Documentary Film by Sun Hee Engelstoft (Korean adoptee to Denmark).
What an emotional and powerful documentary! Very much aligned with the research I read and wrote a review for about the birth mothers of South Korea in 2016. I shed tears through many parts of this film because Sun Hee manages to ask and answer the two most prevalent questions we adoptees have of our mothers: “How could you have given me up?” and “Why?” This is Sun Hee’s journey to understand her mothers decision and situation.
For those not adopted, if you want to get a glimpse into the grief we adoptees carry, this film will do that. It accurately portrays what sits in the deepest parts of our soul (often buried and unknown for many years) and shared in the film. As Sun Hee learned and portrays, this grief and sadness is what binds us to our mothers.
It was heartbreaking to watch. I felt this could so easily be mine and my mother’s journey. I know now why my grief is so deep — because I carry her grief too. No doubt she held it within herself while I was in utero. It wired me. And I remembered it when watching this. I’m sure my mother would have been as powerless as these women — living in situations where there is no support, no empowerment, no voice, no real choice. Not for her, and often not for him either – our fathers, often unspoken about, invisible. He, she, us adoptees — we are all just pawns of circumstance and choices made by others.
This is what adoption is all about but rarely gets talked about. I doubt there would be any adoptee who could watch this film and not be emotionally affected.
What struck me is the entrenched thinking of the grandparents. It was so eye opening to see the various scenarios. Only one out of all those covered, would keep the baby BUT only on their terms and at a price I believe is just as emotionally high as demanding she send her baby away via an agency like Holt. I personally find Asian culture such a contradiction – supposedly they value family first and foremost, but I just can’t fathom how they can send away their grandchild? The individuals at the centre of these situations – mother and baby – are treated like they don’t matter. But watching this film, I realise it’s not family that’s valued at all – it’s all about how everything appears on the surface, saving face, reputation. South Korean culture, like others around the world and how they deal with single motherhood, puts reputation ahead of our souls. Its painful and confronting to watch it unfold so clearly.

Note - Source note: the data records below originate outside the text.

Zn 8.864 7.626 14.442
O 5.682 2.03 14.686
Hf 3.167 6.92 14.719
O 8.892 10.659 14.728
Hf 5.812 4.031 15.018
O 4.895 7.954 14.975
O 0.543 10.864 15.073
O 6.097 10.611 15.263
O 8.399 2.105 15.353
O 1.613 5.691 15.397
O 2.917 2.38 15.515
O 3.293 10.549 15.547
O 7.428 5.011 15.594
H 10.137 5.853 15.628
O 0.201 2.305 15.705
Hf 9.211 3.932 15.841
Hf 9.905 0.814 16.108
Hf 4.58 0.99 16.102
O 7.993 7.849 16.126
Hf 1.55 9.47 16.158
Hf 6.18 8.845 16.408
O 2.691 7.645 16.628
O 10.975 8.026 16.674
O 5.447 3.926 17.008
Hf 1.807 2.998 17.148
O 0.004 4.198 17.071
Hf 0.84 6.245 17.204
O 5.511 7.157 17.529
O 10.181 10.352 17.487
O 5.93 1.182 17.593
O 8.502 4.281 17.719
Hf 9.151 8.466 17.747
Hf 6.885 5.593 17.785
O 9.506 1.832 17.868
O 3.49 1.889 17.893
O 4.973 9.669 17.926
O 7.522 9.694 17.859
O 2.158 10.075 17.898
O 2.257 4.803 18.05
Hf 3.724 8.053 18.444
O 1.019 1.758 18.509
O 8.263 6.833 18.673
Hf 5.285 2.83 18.79
Hf 10.088 3.648 18.924
O 10.79 5.75 18.942
O 1.681 7.462 18.971
Hf 10.097 0.412 19.237
Hf 6.425 10.927 19.207
Hf 2.69 0.492 19.315
O 6.111 4.742 19.407
O 10.175 8.417 19.533
O 3.871 6.449 19.698
O 6.931 2.068 19.769
O 4.638 0.911 19.971
Hf 1.818 5.585 19.986
O 3.265 9.396 20.084
O 8.39 10.783 20.092
O 0.793 10.78 20.171
O 0.766 3.867 20.32
O 8.88 4.511 20.27
O 4.208 3.435 20.432
O 9.879 2.068 20.452
Hf 9.488 6.492 20.46
Hf 0.992 8.763 20.524
O 6.16 9.744 20.924
O 2.372 1.604 21.109
Hf 4.779 5.307 21.2
Hf 7.621 3.232 21.273
O 0.448 6.774 21.274
O 8.073 7.683 21.3
Hf 0.562 2.26 21.554
O 2.693 5.577 21.783
Hf 8.128 9.622 21.803
Hf 4.388 9.033 21.869
O 10.305 9.458 21.92
Hf 4.217 2.002 22.007
O 6.674 4.889 21.974
O 5.323 7.172 22.014
O 2.299 8.431 22.153
O 6.239 2.119 22.476
O 9.172 5.725 22.459
O 4.23 10.952 22.505
O 8.713 2.814 22.922
O 4.276 3.961 22.906
Hf 7.264 6.673 22.949
O 0.482 3.47 23.121
Hf 1.646 6.756 23.108
O 0.448 0.92 23.227
O 7.234 8.697 23.481
O 8.699 10.751 23.474
Hf 10.686 10.133 23.747
Hf 9.658 4.382 23.878
O 3.173 1.703 23.998
O 0.326 8.182 23.959
O 4.299 8.912 24.007
Hf 7.108 2.185 24.397
O 3.122 6.358 24.41
O 0.325 5.775 24.516
O 5.815 5.953 24.452
Hf 3.926 10.848 24.552
O 6.075 0.294 24.658
Hf 1.279 2.178 24.669
O 8.495 6.53 24.722
Hf 4.16 4.474 24.802
O 1.922 10.269 24.936
O 8.033 3.911 25.054
Hf 7.512 9.961 25.149
O 5.43 2.979 25.386
Hf 10.195 7.343 25.406
Hf 4.657 7.447 25.366
O 10.678 3.484 25.516
O 2.34 3.815 25.466
O 9.615 9.4 25.5
Zn 7.205 5.463 25.813
O 8.215 1.256 25.856
O 6.318 8.376 25.947

A periodic cell (Ga30HHf40In10O159Zn20, charge +3), relaxed in r2SCAN:
260
Lattice="11 0 0 0 11 0 0 0 25.96" pbc="T T T"
Ga 0.908 4.823 0.231
O 0.663 1.312 0.358
Ga 1.853 9.338 0.558
O 4.312 10.982 0.649
O 4.56 5.723 0.731
O 0.629 7.989 0.796
O 3.501 8.456 0.912
Zn 4.795 1.878 1.007
O 10.31 5.807 0.957
In 9.75 2.443 1.088
O 7.72 9.959 1.328
Zn 7.305 0.852 1.733
O 1.874 5.494 1.707
O 7.212 5.87 1.717
Zn 7.118 7.969 1.793
In 9.807 9.827 1.841
O 1.045 10.349 1.924
Ga 1.419 1.292 2.117
O 6.248 2.616 2.145
Zn 5.751 4.573 2.109
Ga 4.526 9.775 2.099
O 3.175 2.019 2.174
Ga 0.54 6.766 2.288
O 9.088 7.784 2.32
O 0.606 3.037 2.355
O 9.348 0.871 2.465
O 8.908 3.719 2.55
Ga 8.922 5.601 2.542
In 3.492 6.769 2.472
Zn 2.677 3.829 2.717
O 5.257 8.079 2.858
O 5.786 0.056 2.986
O 1.727 7.864 3.171
O 4.273 4.909 3.389
O 3.355 10.169 3.473
Zn 7.579 2.859 3.641
O 10.609 5.793 3.569
Zn 4.073 1.007 3.703
Ga 1.514 9.674 3.726
Ga 0.19 4.063 3.871
O 1.171 0.766 4.042
O 10.31 9.658 3.999
O 8.185 6.062 4.293
In 10.082 0.811 4.499
In 9.073 7.959 4.482
Ga 6.755 10.657 4.479
O 1.919 4.257 4.569
Ga 5.467 7.896 4.711
O 7.116 8.894 4.697
O 8.016 0.997 4.934
O 3.477 6.91 4.876
O 10.24 2.974 5.013
O 6.631 3.558 5.119
O 3.698 1.989 5.249
Ga 3.478 5.063 5.164
Ga 7.209 5.207 5.545
O 1.621 9.367 5.596
O 5.885 6.447 5.722
O 5.874 0.253 5.987
In 1.902 1.286 5.973
Ga 2.76 8.063 6.091
Zn 5.071 2.912 6.153
O 4.572 8.72 6.346
O 9.721 7.93 6.461
O 10.8 0.359 6.559
Zn 10.99 9.359 6.65
Ga 7.436 1.154 6.758
Ga 10.421 3.423 6.778
O 4.078 4.535 6.85
Ga 4.727 10.412 7.115
O 1.052 2.698 7.264
O 7.878 5.237 7.298
O 10.477 5.169 7.286
O 3.022 0.074 7.384
Zn 5.646 7.261 7.41
O 6.276 2.34 7.595
O 9.062 2.354 7.562
Ga 9.068 6.656 7.608
O 2.019 7.481 7.681
O 8.275 10.804 7.804
Zn 0.926 5.927 8.133
Ga 9.897 0.672 8.195
O 7.368 7.693 8.261
In 7.645 3.631 8.662
O 0.343 9.859 8.676
O 5.722 10.446 8.661
Ga 4.221 4.697 8.753
Ga 2.159 10.369 8.849
Zn 1.838 2.65 8.926
O 4.531 6.684 8.891
Ga 7.397 9.47 8.859
Zn 5.416 1.563 9.216
O 3.777 2.919 9.21
O 10.145 6.943 9.2
Ga 2.821 7.436 9.412
O 2.347 5.512 9.516
O 3.408 9.217 9.57
O 5.988 4.641 9.659
O 1.926 0.804 9.944
O 9.886 1.1 10.044
Ga 10.66 8.684 9.982
O 7.126 2.09 10.107
O 8.884 9.387 10.147
In 6.277 6.672 10.209
O 8.822 4.193 10.423
O 6.341 8.846 10.521
O 1.133 3.219 10.636
Ga 9.492 5.911 10.637
O 1.301 7.828 10.594
Ga 4.799 9.943 10.669
O 4.783 0.763 10.857
Ga 8.27 0.994 11.018
Zn 0.487 0.331 11.067
In 3.222 2.036 11.245
Ga 1.787 4.911 11.229
O 8.106 6.885 11.235
Zn 7.125 3.506 11.563
In 10.301 3.019 11.676
O 10.908 5.337 11.655
Ga 7.876 8.839 11.673
O 3.35 4.05 11.819
O 0 9.558 11.839
O 5.06 6.631 11.931
O 7.586 10.755 12.182
O 4.387 9.417 12.394
O 8.377 2.225 12.502
Ga 1.084 8.072 12.481
Ga 4.639 5.03 12.588
O 10.858 1.178 12.675
O 2.059 6.338 12.804
O 2.6 1.03 12.952
O 6.065 3.96 13.076
Zn 5.568 8.106 13.151
O 0.708 3.585 13.334
O 10.552 7.424 13.442
O 7.477 8.317 13.383
Zn 10.203 10.438 13.368
Zn 3.289 10.32 13.578
Hf 0.253 5.506 13.769
Hf 7.201 0.75 14.033
O 2.012 8.643 14.076
Hf 1.236 1.823 14.183
O 4.118 5.166 14.438
Zn 8.893 7.527 14.405
O 8.756 10.611 14.633
O 9.498 5.202 14.661
Hf 3.09 6.942 14.692
O 5.384 1.784 14.788
H 7.411 5.469 14.859
O 4.884 7.842 14.964
Hf 5.392 3.765 15.097
O 0.402 10.911 15.081
O 6.116 10.437 15.235
O 1.46 5.787 15.346
O 8.076 2.023 15.378
O 10.64 2.3 15.438
O 2.526 2.678 15.498
O 3.062 10.628 15.493
O 7.089 4.893 15.563
Hf 9.167 3.713 15.918
Hf 9.669 0.705 16.078
O 8.013 7.667 16.138
Hf 1.432 9.491 16.177
Hf 4.681 0.516 16.32
Hf 6.216 8.671 16.354
O 2.628 7.659 16.609
O 10.88 7.907 16.647
O 0.055 4.143 17.032
O 5.388 3.893 17.086
Hf 1.92 3.061 17.31
Hf 0.916 6.266 17.263
O 4.831 9.725 17.548
O 10.193 10.286 17.463
O 5.492 7.164 17.598
O 6.066 1.133 17.666
O 8.485 4.31 17.658
O 9.462 1.837 17.826
Hf 9.128 8.392 17.793
O 3.542 1.783 17.853
Hf 6.831 5.584 17.862
O 7.476 9.605 17.869
O 2.141 10.011 17.908
O 2.349 4.889 18.059
Hf 3.679 8.087 18.437
O 1.007 1.674 18.465
O 8.219 6.795 18.735
Hf 5.325 2.761 18.842
Hf 10.118 3.641 18.925
O 10.8 5.73 18.929
O 1.686 7.47 18.987
Hf 10.219 0.44 19.177
Hf 2.747 0.43 19.347
Hf 6.599 10.978 19.304
O 6.124 4.711 19.454
O 10.171 8.359 19.548
O 3.869 6.476 19.733
O 7.008 2.058 19.827
O 4.716 0.895 19.964
Hf 1.848 5.606 20.039
O 3.422 9.426 20.032
O 8.522 10.77 20.09
O 0.848 3.826 20.225
O 8.891 4.479 20.234
O 0.847 10.742 20.175
O 9.957 2.063 20.427
O 4.227 3.413 20.443
Hf 9.495 6.449 20.486
Hf 0.937 8.746 20.586
O 6.254 9.76 20.948
O 2.417 1.579 21.083
Hf 4.795 5.303 21.229
Hf 7.656 3.245 21.34
O 0.463 6.731 21.297
O 8.132 7.674 21.337
Hf 0.613 2.257 21.56
O 2.715 5.548 21.819
Hf 8.211 9.611 21.838
Hf 4.45 9.024 21.877
O 10.383 9.427 21.95
Hf 4.248 2 22.043
O 6.69 4.889 21.999
O 5.369 7.166 22.024
O 2.353 8.404 22.097
O 9.18 5.664 22.441
O 6.266 2.121 22.499
O 4.269 10.943 22.506
O 4.31 3.961 22.923
O 8.746 2.802 22.959
Hf 7.297 6.667 22.973
O 0.515 3.478 23.106
Hf 1.692 6.752 23.144
O 0.503 0.918 23.214
O 7.296 8.695 23.498
O 8.779 10.735 23.496
Hf 10.765 10.134 23.795
Hf 9.684 4.388 23.916
O 3.206 1.696 23.995
O 0.386 8.178 23.979
O 4.33 8.902 24.007
Hf 7.129 2.179 24.43
O 3.165 6.358 24.428
O 0.364 5.768 24.527
O 5.856 5.952 24.473
Hf 3.963 10.838 24.557
O 6.108 0.282 24.661
Hf 1.31 2.186 24.672
O 8.56 6.481 24.713
Hf 4.195 4.476 24.826
O 1.942 10.26 24.936
O 8.074 3.886 25.106
Hf 7.56 9.968 25.168
O 5.454 2.973 25.407
Hf 10.241 7.336 25.426
Hf 4.702 7.45 25.385
O 10.72 3.478 25.522
O 2.375 3.811 25.481
O 9.671 9.395 25.533
Zn 7.248 5.456 25.832
O 8.235 1.23 25.872
O 6.364 8.376 25.948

I love how Sun Hee weaves her own search and struggles into this honest look at the adoption industry as a whole. This film highlights the overwhelming lack of support, understanding and infrastructure. If only these young mothers could rebel and survive on their own without their families! I can’t wait for South Korea to evolve out from under the patriarchal structures that allow intercountry adoption to continue.
I have no doubt these mothers go on to suffer endlessly with their mental health and depression! The impact on their life is forever. It’s a fantasy of their parents to think the daughter will go on with her life as if nothing happened. The lives of adoptees demonstrate that we often live a lifetime of inner pain, some of us manage to mask it, others not so well. Our mothers are no different.
What would be interesting is to continue following these mothers and babies. How do their lives turn out? Allow the rest of the life journey, the impacts of relinquishment, to become as visible as this beginning, so beautifully captured by Sun Hee. When I speak with mothers who relinquished, as with many adoptees, the grief never ends. Even if we reunite it can’t make up for the life we never had together.